I have a model with a complex loss, computed per class of the model output.
As you can see below, I'm computing the loss with some custom loss function, assigning this value to the variable, as tensor are immutable in tensorflow.
def calc_loss(y_true, y_pred):
num_classes=10
pos_loss_class = tf.Variable(tf.zeros((1, num_classes), dtype=tf.dtypes.float32))
for idx in range(num_classes):
pos_loss = SOME_LOSS_FUNC(y_true[:, idx], y_pred[:, idx]
pos_loss_class[:, idx].assign(pos_loss)
return tf.reduce_mean(pos_loss_class)
My code is simple:
with tf.GradientTape() as tape:
output = model(input, training=True)
loss = calc_loss(targets, output)
grads = tape.gradient(loss, model.trainable_weights)
However, I receive None for all model's variables. From my understanding this is caused by a blocking manner of the state of the variable as written here: https://www.tensorflow.org/guide/autodiff#4_took_gradients_through_a_stateful_object
Any suggestions?
Here is the reproducible code, which is a toy example, but demonstrates the issue.
y_true = tf.Variable(tf.random.normal((1, 2)), name='targets')
layer = tf.keras.layers.Dense(2, activation='relu')
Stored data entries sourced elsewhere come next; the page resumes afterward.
crystal & symmetry & system & functional & remark & defect formation energy [eV] \\
\hline
Ba$_{5}$Sb$_{3}$ & P6$_{3}$/mcm & neutral Sb vacancy, 32-atom supercell, Sb-rich conditions & MS0 & doubtful: it includes the strain energy of another functional's geometry & 3.31 \\
ordered Ga$_{0.5}$Al$_{0.5}$P$_{0.5}$Sb$_{0.5}$ & Pm & neutral P vacancy (site 2 of 3), 24-atom cell, chemical potentials of the pure elements & BLYP & doubtful: it includes the strain energy of another functional's geometry & 3.02 \\
ordered Zr$_{2.5}$Ti$_{2.5}$Ge$_{3}$ & Amm2 & neutral Zr vacancy (next to 5 Ge, 5 Ti and 5 Zr), 32-atom cell, chemical potentials of the pure elements & r²SCAN & - & 3.48 \\
IrInO$_{4}$ & I4$_{1}$md & neutral Ir vacancy, 24-atom cell, chemical potentials of the pure elements & SevenNet-l3i5 (machine-learned potential) & - & 5.41 \\
Ga5AlAs3Sb3 & Pm & neutral Al-on-As antisite (site 2 of 3), 24-atom cell, from the pure elements & DFT-LDA & doubtful: it includes the strain energy of another functional's geometry & 1.74 \\
Ca2Ir2GeSi & P4mm & neutral Ir vacancy, 24-atom cell, from the pure elements & r2SCAN+SOC & doubtful: it includes the strain energy of another functional's geometry & 1.79 \\
La$_{6}$RhSn$_{2}$ & P31m & neutral La vacancy (12-fold site), 27-atom cell, chemical potentials of the pure elements & optPBE-vdW & doubtful: it includes the strain energy of another functional's geometry & 1.21 \\
Pd$_{3}$Se$_{2}$ & R32 & neutral Se vacancy, 45-atom supercell, Pd-rich conditions & GGA-PBEsol & - & 2.27 \\
Sr2Cu4GaSn3 & P-4m2 & neutral Cu vacancy (site 1 of 3), 30-atom cell, from the pure elements & HSE & doubtful: it includes the strain energy of another functional's geometry & 0.69 \\
SnZrNb$_{2}$S$_{8}$ & P3m1 & neutral Nb vacancy (site 1 of 2), 48-atom cell, chemical potentials of the pure elements & HSE06+D3(BJ) & doubtful: it includes the strain energy of another functional's geometry & 4.72 \\
NaAgF$_{4}$ & I4/mcm & neutral O at an interstitial site, 24-atom cell, chemical potentials of the pure elements & DFT-LDA & doubtful: it includes the strain energy of another functional's geometry & 1.56 \\
Ga$_{7}$As$_{2}$Sb$_{5}$ & I$\bar{4}$m2 & neutral Sb vacancy (site 2 of 3), 28-atom cell, chemical potentials of the pure elements & r²SCAN & - & 3.20 \\
LaZrNO$_{2}$ & Pnma & neutral interstitial O, 40-atom cell, chemical potentials of the pure elements & GGA-PBEsol & - & -1.25 \\
Ca2Zn2SiGe & P-6m2 & neutral Ge vacancy, 24-atom cell, from the pure elements & r²SCAN & - & 2.53 \\
Mg$_{4}$RhPd$_{2}$Ag & R$\bar{3}$m & neutral Ag vacancy, 32-atom cell, chemical potentials of the pure elements & r²SCAN & - & 0.52 \\
Ta$_{5}$NbW$_{3}$Ru$_{3}$ & Pm & neutral W vacancy (site 3 of 3), 24-atom cell, chemical potentials of the pure elements & rev-vdW-DF2 & doubtful: it includes the strain energy of another functional's geometry & 2.58 \\
MnSnSb$_{2}$O$_{8}$ & Cmmm & neutral antisite Sn on the Sb sublattice, 24-atom cell, chemical potentials of the pure elements & r2SCAN+rVV10 & not the ground state & -1.25 \\
Ga4AlAs4Sb & R3m & neutral Ga vacancy (site 1 of 4), 30-atom cell, from the pure elements & HSE & doubtful: it includes the strain energy of another functional's geometry & 3.64 \\
ordered ZnS$_{0.375}$Te$_{0.625}$ & Pm & neutral S vacancy (site 3 of 3), 32-atom cell, chemical potentials of the pure elements & DFT-LDA & doubtful: it includes the strain energy of another functional's geometry & 4.06 \\
ordered Zr$_{3}$In$_{0.75}$Ga$_{0.25}$ & P4/mmm & neutral In vacancy (site 1 of 2), 32-atom cell, chemical potentials of the pure elements & GGA-PBEsol & - & 3.75 \\
Ta$_{2}$WSe$_{2}$Te$_{4}$ & P3m1 & neutral Ta vacancy (site 2 of 2), 36-atom cell, chemical potentials of the pure elements & HSE & doubtful: it includes the strain energy of another functional's geometry & 2.04 \\
Y$_{4}$ZnSe$_{3}$ & I4/mmm & neutral Y vacancy (next to 5 Se and 1 Zn), 32-atom cell, chemical potentials of the pure elements & r²SCAN & - & 2.18 \\
BaRhPd$_{2}$Ga$_{4}$ & R$\bar{3}$m & neutral interstitial Ba, 32-atom cell, chemical potentials of the pure elements & r2SCAN+SOC & doubtful: it includes the strain energy of another functional's geometry & 3.28 \\
Nb$_{3}$WMo$_{2}$ & Cmmm & neutral antisite Nb on the Mo sublattice, 24-atom cell, chemical potentials of the pure elements & HSE & doubtful: it includes the strain energy of another functional's geometry & 0.26 \\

x = tf.constant([[1., 2., 3.]])
with tf.GradientTape() as tape:
y_pred = layer(x)
loss_class = tf.Variable(tf.zeros((1,2)), dtype=tf.float32)
for idx in range(2):
loss = tf.abs(y_true[:, idx] - y_pred[:, idx])
loss_class[:, idx].assign(loss)
final_loss = tf.reduce_mean(loss_class)
grads = tape.gradient(final_loss, layer.trainable_weights)